■ Requirement A ■
From the message about the cluster overview, please list the five numbered things the writer would like to know.
■ Requirement B ■
According to the message about the cluster overview, which full command, options included, shows nodes and their states with reasons?

The thread has somewhat been branched for the RAM requirements. Any useful 
comments on the #2-#4? I can probably summarize this by running over all 
compute nodes with scontrol show host, but that may not be too efficient...

On 25.04.2013, at 17:28, Mario Kadastik <[email protected]> wrote:

> 
> Hi,
> 
> I'm trying to get an overview of the state of the cluster. What I'd really 
> like to know is for example:
> 
> 1) compute nodes online 
> 2) compute cores online
> 3) compute cores allocated
> 4) distribution of job sizes currently running (and queued possibly)
> 5) list of nodes that are down/draining and reason
> 
> out of those #1 and #5 can be gotten from sinfo command with sinfo -Nle -p 
> main, which shows nodes and their states with reasons. 
> 
> However I cannot find right now quickly how to find out how many cores in 
> total are online (in theory it's nodes up * cpu count / node summed for each 
> node type) and even more crucial is how many cores are actually used and by 
> what size jobs. Today I was really tearing my hair out as 99% of the time we 
> use single core jobs and on my ca 4300 cores I only saw ca 1800 jobs with 
> 6000 in queue. As it came out a user had submitted 5 jobs with subtasks. Four 
> had 100 subtasks and one had 2000 nicely accounting for the missing jobs. 
> However I would really appreciate some summary view of the cluster. Is it 
> already available in sinfo, sstat, scontrol commands? If not, does anyone 
> have a good script that gathers the info together efficiently and lists it. 
> 
> It'd have to be text only as all nodes are headless and I'd prefer to get the 
> overview in a nice summary in shell. 
> 
> Thanks,
> 
> Mario Kadastik, PhD
> Researcher
> 
> ---
>  "Physics is like sex, sure it may have practical reasons, but that's not why 
> we do it" 
>     -- Richard P. Feynman

Mario Kadastik, PhD
Researcher

---
  "Physics is like sex, sure it may have practical reasons, but that's not why 
we do it"

■ Data for analysis ■
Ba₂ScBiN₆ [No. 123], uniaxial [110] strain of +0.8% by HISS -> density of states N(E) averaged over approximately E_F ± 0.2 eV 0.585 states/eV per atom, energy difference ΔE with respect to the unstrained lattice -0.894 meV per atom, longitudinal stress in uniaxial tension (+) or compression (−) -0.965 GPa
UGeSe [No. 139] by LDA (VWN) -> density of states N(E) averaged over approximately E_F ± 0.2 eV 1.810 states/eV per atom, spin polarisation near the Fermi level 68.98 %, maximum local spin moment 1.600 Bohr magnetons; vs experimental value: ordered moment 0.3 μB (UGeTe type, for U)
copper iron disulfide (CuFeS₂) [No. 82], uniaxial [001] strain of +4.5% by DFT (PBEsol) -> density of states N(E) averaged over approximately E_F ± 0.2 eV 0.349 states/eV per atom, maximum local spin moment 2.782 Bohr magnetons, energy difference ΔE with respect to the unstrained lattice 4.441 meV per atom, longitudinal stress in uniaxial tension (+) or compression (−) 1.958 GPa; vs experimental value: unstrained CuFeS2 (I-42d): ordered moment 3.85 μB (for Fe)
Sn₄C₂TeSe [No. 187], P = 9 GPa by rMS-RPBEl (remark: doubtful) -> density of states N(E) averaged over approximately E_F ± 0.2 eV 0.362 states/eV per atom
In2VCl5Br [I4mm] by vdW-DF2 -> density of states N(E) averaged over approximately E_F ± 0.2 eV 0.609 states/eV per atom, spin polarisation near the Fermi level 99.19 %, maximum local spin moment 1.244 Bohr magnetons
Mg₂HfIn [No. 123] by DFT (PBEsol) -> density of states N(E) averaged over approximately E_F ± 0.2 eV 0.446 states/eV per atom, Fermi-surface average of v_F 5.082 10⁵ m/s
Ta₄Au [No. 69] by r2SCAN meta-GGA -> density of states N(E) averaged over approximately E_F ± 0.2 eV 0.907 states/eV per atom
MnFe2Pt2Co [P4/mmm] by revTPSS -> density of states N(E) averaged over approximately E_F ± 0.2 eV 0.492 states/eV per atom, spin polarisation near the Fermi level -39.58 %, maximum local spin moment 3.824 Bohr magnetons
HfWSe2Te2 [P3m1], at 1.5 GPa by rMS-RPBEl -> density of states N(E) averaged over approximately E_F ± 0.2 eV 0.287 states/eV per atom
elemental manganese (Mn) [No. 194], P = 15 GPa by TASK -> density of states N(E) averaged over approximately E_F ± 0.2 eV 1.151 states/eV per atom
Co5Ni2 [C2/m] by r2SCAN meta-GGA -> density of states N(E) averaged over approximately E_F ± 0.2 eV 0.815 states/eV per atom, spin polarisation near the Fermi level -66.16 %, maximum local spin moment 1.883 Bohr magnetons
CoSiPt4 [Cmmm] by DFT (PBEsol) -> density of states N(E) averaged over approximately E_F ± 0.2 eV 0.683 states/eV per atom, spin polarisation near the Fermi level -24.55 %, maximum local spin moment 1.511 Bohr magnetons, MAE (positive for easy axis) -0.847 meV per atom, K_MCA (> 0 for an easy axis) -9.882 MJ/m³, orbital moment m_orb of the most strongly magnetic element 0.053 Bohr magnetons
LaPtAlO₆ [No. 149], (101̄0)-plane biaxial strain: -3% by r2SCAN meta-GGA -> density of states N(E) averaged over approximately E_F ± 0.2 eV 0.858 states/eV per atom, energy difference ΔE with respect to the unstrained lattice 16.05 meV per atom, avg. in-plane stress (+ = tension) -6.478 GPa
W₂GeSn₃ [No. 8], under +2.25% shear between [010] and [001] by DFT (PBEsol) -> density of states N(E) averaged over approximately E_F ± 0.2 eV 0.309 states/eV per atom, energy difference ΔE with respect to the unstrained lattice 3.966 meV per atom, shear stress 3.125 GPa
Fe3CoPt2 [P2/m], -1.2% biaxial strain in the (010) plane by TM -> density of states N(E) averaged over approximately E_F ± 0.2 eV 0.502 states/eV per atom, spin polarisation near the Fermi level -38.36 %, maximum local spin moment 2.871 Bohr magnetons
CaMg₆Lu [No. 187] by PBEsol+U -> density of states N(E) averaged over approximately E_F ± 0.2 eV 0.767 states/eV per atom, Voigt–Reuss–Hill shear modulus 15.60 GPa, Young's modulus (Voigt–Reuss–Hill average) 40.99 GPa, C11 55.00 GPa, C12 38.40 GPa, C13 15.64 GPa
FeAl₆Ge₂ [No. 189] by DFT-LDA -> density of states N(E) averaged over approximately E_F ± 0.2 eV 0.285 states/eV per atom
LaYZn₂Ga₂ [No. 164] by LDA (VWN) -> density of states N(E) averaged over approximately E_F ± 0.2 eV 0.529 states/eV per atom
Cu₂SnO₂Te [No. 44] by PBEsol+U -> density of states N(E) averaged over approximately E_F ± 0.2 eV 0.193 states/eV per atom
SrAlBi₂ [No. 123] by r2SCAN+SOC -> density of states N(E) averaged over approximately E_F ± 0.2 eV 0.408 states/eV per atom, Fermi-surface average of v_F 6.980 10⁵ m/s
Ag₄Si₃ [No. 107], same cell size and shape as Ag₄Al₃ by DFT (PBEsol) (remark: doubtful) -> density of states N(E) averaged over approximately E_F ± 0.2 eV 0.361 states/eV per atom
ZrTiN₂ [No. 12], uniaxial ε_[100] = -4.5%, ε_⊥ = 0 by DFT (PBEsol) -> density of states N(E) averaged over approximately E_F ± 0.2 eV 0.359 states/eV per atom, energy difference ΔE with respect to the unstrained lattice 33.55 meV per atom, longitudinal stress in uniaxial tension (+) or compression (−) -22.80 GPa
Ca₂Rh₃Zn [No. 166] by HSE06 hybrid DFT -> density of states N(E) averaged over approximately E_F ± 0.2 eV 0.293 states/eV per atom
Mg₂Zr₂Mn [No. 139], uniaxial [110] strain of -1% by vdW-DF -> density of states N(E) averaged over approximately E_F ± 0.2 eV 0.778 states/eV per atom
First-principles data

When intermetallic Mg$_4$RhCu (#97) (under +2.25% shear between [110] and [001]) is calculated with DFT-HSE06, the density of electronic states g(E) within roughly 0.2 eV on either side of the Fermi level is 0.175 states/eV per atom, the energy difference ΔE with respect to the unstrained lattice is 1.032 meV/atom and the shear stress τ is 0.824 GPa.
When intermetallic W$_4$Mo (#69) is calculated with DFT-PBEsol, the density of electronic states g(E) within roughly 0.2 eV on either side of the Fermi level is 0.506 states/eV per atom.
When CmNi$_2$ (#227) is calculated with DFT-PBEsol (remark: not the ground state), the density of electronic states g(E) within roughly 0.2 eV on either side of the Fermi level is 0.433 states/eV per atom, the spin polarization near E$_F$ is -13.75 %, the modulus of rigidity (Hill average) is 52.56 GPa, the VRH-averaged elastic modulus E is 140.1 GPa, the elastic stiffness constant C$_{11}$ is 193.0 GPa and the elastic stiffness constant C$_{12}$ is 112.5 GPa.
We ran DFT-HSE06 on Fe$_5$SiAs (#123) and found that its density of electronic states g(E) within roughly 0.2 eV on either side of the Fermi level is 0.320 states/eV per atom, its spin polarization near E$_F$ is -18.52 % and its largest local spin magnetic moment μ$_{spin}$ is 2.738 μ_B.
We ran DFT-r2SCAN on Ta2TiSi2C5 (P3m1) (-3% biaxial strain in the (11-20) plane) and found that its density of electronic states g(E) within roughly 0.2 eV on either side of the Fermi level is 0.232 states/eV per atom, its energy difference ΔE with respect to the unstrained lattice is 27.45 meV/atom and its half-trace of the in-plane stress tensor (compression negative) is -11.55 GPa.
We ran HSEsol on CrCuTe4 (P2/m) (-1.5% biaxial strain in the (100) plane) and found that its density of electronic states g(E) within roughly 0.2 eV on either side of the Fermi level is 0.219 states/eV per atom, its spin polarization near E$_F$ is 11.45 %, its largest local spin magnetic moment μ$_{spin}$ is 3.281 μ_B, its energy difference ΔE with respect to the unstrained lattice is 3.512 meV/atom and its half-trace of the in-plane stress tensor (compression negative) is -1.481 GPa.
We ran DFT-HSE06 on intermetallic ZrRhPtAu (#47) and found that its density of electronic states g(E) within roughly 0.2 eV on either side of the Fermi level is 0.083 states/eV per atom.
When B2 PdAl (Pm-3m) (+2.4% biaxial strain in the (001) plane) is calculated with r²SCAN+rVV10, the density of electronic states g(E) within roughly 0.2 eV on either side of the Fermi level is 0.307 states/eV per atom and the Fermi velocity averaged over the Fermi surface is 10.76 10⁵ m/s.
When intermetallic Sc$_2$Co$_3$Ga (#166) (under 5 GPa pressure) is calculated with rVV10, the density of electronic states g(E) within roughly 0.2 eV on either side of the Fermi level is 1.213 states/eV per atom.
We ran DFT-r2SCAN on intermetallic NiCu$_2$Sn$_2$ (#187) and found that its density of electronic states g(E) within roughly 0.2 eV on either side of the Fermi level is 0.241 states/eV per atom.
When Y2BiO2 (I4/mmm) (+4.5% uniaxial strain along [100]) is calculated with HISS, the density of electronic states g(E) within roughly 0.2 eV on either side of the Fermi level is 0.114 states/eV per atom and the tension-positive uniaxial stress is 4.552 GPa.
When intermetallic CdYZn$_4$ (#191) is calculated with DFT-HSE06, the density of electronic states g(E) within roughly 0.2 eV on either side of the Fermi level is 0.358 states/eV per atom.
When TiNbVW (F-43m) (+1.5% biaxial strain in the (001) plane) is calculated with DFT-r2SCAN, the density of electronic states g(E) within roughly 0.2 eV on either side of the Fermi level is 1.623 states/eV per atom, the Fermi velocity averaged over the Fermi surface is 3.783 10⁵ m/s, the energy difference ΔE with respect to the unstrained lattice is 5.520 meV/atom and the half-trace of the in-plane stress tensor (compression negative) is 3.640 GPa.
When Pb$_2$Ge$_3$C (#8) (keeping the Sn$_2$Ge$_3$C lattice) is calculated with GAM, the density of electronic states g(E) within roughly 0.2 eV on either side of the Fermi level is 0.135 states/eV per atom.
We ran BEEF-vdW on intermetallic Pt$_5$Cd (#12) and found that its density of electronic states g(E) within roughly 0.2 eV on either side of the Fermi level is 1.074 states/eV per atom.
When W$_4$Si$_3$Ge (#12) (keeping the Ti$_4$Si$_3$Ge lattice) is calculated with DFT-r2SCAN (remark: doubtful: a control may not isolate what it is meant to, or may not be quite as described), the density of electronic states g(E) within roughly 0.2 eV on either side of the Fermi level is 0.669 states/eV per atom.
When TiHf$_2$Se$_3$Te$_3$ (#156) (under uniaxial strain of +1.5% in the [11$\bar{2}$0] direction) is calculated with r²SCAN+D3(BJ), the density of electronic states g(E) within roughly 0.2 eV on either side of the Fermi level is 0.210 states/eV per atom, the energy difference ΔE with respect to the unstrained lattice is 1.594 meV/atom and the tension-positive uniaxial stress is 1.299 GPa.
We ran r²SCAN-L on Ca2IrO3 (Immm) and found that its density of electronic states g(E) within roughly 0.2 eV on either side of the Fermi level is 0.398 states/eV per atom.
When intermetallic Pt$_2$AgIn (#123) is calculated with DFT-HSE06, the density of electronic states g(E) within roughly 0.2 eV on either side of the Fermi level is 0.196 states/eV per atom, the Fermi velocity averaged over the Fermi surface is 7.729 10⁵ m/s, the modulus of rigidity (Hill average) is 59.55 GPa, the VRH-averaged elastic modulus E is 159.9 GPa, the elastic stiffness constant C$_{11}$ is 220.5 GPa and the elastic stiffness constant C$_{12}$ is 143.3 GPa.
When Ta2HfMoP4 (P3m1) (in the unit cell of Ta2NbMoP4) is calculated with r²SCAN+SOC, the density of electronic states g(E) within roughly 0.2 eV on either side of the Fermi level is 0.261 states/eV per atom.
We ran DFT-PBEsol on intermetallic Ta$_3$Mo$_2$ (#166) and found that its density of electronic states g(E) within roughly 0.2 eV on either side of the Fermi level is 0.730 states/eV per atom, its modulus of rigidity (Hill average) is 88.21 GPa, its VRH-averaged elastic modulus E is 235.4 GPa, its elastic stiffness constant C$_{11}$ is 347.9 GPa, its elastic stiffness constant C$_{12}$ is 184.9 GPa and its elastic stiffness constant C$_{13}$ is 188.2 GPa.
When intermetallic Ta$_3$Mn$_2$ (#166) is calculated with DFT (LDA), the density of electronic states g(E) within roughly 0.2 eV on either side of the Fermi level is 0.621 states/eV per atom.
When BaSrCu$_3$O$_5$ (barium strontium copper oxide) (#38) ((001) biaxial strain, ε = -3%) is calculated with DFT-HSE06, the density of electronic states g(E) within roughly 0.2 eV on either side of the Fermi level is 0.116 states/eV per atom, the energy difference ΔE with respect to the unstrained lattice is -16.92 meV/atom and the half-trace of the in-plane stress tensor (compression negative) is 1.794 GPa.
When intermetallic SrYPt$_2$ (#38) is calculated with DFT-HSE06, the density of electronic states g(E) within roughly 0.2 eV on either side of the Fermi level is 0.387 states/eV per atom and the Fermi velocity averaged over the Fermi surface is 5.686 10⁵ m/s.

==

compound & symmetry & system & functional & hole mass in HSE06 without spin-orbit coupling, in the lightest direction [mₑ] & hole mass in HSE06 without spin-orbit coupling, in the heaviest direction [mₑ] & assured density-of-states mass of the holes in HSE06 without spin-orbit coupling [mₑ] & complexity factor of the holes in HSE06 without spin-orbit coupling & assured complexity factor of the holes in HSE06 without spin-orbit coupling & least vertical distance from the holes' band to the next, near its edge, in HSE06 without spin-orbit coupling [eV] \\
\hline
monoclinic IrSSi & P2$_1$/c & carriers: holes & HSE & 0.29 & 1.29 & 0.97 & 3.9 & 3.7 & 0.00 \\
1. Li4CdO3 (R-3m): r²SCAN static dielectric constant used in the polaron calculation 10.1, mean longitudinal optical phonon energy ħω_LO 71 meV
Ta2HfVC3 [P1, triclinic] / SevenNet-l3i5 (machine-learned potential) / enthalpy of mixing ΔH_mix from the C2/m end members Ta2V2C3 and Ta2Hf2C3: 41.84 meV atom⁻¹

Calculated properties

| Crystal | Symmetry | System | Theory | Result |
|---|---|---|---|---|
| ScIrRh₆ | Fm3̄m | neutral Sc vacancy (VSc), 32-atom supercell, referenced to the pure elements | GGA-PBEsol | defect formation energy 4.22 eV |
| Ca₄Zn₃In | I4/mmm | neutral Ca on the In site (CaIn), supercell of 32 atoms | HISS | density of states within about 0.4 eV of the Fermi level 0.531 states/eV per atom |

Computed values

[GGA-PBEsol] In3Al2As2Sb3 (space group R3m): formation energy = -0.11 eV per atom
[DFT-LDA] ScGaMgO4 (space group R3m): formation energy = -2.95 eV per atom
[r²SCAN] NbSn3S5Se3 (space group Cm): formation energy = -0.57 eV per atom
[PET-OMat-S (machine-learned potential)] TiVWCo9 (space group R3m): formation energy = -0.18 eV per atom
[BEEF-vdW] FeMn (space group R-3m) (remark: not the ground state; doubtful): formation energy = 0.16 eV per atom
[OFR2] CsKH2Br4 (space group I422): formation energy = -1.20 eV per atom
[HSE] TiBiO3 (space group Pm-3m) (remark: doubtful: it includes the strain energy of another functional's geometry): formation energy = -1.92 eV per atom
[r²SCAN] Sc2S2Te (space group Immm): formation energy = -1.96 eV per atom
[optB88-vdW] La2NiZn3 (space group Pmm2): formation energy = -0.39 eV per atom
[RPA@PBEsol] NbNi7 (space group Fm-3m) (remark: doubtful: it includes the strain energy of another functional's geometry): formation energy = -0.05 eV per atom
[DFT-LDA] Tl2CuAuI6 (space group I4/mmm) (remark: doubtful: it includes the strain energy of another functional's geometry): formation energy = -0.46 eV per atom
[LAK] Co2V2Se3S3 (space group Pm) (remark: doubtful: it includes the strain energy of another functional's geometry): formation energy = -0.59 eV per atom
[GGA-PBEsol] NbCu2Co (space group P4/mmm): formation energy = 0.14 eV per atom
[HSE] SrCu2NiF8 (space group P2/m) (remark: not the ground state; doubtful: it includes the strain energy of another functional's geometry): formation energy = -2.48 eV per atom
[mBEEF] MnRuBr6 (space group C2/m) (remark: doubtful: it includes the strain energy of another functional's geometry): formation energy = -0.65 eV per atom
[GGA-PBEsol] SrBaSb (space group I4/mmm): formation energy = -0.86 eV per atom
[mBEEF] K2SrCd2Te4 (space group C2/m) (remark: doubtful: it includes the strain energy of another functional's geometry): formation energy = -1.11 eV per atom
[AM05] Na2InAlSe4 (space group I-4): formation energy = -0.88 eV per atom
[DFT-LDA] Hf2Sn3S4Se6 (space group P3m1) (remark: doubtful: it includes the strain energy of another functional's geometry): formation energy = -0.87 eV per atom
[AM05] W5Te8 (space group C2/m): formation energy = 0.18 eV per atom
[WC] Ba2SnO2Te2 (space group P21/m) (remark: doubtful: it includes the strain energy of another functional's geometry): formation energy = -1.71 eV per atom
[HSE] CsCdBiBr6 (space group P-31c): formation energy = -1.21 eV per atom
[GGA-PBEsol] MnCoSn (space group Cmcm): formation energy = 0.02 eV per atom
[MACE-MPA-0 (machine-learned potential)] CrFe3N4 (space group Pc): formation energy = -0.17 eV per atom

==

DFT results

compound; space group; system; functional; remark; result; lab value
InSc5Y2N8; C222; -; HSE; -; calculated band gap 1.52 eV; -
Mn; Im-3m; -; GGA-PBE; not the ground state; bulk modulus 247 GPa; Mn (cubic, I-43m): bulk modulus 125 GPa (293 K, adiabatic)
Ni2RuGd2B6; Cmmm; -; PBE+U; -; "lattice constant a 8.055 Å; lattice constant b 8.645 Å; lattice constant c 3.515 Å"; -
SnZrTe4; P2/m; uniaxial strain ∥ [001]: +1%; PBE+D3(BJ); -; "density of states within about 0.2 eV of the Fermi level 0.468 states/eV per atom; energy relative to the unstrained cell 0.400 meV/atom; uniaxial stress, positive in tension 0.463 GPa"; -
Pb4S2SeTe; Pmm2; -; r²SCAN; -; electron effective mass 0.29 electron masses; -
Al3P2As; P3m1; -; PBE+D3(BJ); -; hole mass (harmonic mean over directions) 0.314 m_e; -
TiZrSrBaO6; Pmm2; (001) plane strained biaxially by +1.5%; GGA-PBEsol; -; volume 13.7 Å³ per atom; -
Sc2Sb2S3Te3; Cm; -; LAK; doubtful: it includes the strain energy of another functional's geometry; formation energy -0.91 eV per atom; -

■ Exercise answer A ■
1) compute nodes online
2) compute cores online
3) compute cores allocated
4) distribution of job sizes currently running (and queued possibly)
5) list of nodes that are down/draining and reason

■ Exercise answer B ■
sinfo -Nle -p main